- Exercise
Using the email thread below on configurable FluentBackoff for IOs, explain in one sentence why FluentBackoff was not exposed, according to the discussion in the PR.

Re: Configurable FluentBackoff for IO's

Luke Cwik Fri, 17 Apr 2020 12:16:13 -0700

On Fri, Apr 17, 2020 at 9:57 AM Alexey Romanenko <[email protected]>
wrote:


> As we can see, that support of Backoff in some way is quite demanded
> feature for different IOs. Of course, we don’t want to expose too many
> knobs but seems that this “backoff knob" should be able to be configured by
> user since it depends on different aspects of its environment.
>
> In the PR mentioned by Jonothan, we discussed that FluentBackoff was not
> exposed since it’s a part of “org.apache.beam.sdk.util” package which is
> for internal use only.
>
> Since many IOs already use this by wrapping it around own API classes, why
> not to make this FluentBackoff as a part of public API?
>
>
That is what we are trying to answer. Why did those implementations decide
to wrap it instead of exposing it.

- Data under study
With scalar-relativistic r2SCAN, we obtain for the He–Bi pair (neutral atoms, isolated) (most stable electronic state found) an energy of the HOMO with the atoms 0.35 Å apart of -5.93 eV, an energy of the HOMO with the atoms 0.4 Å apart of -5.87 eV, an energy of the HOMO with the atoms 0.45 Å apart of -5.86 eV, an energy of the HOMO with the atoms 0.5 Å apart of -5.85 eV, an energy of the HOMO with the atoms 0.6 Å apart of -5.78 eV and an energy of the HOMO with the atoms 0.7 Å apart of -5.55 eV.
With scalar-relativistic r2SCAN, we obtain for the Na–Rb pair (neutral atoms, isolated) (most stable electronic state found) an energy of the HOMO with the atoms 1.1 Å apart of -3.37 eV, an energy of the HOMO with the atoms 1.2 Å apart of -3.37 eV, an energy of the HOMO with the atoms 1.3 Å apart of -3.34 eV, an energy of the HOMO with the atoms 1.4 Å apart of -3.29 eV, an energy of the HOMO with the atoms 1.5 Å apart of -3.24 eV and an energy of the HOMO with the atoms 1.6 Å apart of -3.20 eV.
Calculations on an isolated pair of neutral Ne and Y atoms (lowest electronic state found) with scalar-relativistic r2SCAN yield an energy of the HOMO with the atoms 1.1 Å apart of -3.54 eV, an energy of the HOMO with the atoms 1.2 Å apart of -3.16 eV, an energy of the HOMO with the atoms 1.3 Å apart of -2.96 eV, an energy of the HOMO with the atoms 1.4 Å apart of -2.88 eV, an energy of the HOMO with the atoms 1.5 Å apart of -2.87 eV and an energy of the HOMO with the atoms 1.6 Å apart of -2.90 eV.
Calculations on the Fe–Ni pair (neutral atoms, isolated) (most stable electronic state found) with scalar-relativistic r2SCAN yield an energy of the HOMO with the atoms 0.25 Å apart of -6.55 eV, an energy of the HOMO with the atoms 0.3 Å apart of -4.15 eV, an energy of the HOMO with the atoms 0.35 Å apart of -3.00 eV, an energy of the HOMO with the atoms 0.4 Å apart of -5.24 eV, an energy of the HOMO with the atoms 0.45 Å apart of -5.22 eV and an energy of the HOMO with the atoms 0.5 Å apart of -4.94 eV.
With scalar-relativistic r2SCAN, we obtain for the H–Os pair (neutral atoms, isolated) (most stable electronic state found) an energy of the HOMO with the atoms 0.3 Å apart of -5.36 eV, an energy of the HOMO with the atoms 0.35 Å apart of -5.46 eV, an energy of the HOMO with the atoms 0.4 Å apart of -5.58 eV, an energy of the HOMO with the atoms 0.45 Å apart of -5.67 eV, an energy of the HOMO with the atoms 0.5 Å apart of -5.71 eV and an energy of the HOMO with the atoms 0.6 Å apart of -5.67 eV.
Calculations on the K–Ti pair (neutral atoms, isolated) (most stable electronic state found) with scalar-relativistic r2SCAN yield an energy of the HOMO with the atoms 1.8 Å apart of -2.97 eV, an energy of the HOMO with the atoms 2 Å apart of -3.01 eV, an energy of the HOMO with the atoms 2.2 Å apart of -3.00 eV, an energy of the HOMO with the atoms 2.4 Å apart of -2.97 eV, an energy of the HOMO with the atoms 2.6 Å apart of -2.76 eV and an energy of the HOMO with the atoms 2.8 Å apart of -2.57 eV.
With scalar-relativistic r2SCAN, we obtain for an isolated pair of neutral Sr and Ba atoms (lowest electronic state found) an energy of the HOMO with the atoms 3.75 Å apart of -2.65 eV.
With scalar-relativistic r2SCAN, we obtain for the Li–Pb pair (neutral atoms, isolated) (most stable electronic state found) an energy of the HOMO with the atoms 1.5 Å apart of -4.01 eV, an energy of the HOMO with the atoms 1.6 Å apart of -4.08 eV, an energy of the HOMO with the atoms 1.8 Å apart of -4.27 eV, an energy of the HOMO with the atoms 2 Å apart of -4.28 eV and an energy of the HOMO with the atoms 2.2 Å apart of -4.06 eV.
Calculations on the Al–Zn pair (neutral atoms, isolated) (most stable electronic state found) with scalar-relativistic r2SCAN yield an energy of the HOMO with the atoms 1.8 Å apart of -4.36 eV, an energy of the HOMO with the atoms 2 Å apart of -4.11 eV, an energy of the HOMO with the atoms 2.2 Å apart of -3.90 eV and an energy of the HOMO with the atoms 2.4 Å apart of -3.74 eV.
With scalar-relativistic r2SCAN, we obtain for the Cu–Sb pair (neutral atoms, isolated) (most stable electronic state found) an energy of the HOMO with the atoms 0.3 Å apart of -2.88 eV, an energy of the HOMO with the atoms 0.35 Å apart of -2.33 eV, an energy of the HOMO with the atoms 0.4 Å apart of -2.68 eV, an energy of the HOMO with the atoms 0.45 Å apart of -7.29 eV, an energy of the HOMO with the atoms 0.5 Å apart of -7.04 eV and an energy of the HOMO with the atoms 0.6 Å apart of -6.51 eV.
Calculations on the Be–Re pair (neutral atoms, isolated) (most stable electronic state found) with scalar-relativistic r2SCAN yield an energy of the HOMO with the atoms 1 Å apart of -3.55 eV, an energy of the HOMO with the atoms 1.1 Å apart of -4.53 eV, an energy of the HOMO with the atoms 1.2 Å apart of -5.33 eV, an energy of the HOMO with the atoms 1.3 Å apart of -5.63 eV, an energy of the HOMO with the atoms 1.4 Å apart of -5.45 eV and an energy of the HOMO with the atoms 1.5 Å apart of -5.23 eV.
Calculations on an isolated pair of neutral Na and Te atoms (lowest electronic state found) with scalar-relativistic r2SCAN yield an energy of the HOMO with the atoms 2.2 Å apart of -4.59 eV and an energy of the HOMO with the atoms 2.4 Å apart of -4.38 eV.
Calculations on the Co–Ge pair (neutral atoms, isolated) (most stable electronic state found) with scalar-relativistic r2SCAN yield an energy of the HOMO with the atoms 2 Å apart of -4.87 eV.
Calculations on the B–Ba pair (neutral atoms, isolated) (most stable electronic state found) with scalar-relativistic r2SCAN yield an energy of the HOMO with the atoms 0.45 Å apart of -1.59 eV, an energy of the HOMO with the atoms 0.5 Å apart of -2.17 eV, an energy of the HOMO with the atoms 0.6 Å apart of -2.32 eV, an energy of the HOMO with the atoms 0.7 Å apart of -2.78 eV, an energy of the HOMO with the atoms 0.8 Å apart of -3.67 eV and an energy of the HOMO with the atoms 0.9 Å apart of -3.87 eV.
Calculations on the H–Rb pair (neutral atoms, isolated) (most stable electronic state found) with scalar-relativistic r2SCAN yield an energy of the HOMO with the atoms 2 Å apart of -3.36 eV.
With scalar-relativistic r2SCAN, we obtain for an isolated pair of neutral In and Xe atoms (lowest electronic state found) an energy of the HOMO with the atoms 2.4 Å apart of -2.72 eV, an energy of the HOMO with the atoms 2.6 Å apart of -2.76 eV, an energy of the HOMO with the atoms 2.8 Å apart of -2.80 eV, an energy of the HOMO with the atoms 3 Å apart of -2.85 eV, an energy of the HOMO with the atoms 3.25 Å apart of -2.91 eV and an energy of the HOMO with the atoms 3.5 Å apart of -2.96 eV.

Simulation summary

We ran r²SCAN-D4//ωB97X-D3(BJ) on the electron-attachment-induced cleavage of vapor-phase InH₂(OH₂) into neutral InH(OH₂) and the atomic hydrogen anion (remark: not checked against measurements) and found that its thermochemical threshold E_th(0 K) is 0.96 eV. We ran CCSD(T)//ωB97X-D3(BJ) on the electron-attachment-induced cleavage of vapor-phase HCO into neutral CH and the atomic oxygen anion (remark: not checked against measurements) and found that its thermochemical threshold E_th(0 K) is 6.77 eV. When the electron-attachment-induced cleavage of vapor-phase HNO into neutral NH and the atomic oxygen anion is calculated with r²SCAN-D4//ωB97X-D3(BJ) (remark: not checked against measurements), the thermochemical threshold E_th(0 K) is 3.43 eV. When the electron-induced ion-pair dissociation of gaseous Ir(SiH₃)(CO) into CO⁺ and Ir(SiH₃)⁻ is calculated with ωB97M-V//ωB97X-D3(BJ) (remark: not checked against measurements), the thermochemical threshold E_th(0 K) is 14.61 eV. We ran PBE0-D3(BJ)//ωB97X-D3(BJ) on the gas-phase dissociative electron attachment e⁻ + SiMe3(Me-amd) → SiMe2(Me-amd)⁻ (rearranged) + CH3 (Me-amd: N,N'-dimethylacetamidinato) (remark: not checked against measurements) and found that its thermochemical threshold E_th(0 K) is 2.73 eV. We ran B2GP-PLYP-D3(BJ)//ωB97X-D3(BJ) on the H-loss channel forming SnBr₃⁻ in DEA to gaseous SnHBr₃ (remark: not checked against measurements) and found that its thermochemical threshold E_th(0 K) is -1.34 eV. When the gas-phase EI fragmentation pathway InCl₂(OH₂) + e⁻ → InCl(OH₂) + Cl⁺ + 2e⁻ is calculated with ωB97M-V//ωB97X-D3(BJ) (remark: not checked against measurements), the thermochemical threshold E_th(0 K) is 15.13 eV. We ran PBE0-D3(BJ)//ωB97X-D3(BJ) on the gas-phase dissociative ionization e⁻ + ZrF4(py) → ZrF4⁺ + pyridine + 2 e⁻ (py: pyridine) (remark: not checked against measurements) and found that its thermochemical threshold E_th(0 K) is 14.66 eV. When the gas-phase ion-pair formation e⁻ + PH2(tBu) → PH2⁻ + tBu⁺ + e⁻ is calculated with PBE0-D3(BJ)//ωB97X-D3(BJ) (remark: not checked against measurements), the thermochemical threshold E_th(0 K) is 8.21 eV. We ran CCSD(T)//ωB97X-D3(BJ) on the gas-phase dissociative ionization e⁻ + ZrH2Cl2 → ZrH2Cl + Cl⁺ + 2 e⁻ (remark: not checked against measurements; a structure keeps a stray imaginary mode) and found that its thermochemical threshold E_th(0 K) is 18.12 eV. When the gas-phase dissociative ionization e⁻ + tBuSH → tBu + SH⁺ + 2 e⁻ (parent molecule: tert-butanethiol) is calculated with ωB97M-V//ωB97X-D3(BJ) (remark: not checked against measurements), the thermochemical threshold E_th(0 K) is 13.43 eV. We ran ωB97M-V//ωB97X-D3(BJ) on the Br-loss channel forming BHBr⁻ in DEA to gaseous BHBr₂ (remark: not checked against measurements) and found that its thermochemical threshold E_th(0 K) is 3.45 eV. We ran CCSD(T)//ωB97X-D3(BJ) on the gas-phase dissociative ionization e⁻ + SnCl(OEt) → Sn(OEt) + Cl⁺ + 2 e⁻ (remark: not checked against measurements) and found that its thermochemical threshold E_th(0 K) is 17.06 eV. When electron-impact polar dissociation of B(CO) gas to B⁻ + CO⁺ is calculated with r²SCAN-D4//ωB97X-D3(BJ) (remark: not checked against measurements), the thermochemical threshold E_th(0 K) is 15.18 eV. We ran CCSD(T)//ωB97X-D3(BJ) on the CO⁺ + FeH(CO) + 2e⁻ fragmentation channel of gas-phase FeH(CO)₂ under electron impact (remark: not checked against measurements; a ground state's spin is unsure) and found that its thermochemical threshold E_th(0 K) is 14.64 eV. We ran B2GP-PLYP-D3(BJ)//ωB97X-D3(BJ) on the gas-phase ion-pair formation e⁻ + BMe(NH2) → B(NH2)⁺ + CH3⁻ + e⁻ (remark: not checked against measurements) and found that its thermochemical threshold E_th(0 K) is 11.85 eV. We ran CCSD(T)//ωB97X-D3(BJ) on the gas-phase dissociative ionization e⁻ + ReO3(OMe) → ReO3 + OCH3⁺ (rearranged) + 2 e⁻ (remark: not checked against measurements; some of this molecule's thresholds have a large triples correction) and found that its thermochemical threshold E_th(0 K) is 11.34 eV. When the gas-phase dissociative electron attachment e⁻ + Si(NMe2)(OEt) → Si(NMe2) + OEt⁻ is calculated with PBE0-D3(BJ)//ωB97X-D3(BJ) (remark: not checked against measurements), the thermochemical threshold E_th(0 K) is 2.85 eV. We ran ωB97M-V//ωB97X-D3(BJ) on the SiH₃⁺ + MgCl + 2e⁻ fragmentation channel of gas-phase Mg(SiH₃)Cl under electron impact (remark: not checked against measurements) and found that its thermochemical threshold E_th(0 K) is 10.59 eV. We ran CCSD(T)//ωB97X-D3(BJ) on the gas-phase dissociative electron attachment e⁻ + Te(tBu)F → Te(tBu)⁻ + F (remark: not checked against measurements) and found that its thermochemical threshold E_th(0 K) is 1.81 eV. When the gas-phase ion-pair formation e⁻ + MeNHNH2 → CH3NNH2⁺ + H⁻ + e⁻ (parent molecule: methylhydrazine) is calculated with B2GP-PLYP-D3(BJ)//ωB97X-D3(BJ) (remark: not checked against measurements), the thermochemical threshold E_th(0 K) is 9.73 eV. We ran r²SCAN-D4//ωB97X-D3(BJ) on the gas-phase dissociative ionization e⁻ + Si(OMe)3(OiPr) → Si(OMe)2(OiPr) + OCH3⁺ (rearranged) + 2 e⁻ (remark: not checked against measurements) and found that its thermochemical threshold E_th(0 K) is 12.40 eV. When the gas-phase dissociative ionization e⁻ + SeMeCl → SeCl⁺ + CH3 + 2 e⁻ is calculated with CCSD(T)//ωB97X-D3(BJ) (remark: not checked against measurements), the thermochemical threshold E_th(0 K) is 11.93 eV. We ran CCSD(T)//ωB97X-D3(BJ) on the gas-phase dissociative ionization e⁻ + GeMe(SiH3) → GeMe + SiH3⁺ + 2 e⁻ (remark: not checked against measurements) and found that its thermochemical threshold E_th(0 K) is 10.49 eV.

- Exercise output
FluentBackoff was not exposed because it is part of the "org.apache.beam.sdk.util" package, which is for internal use only.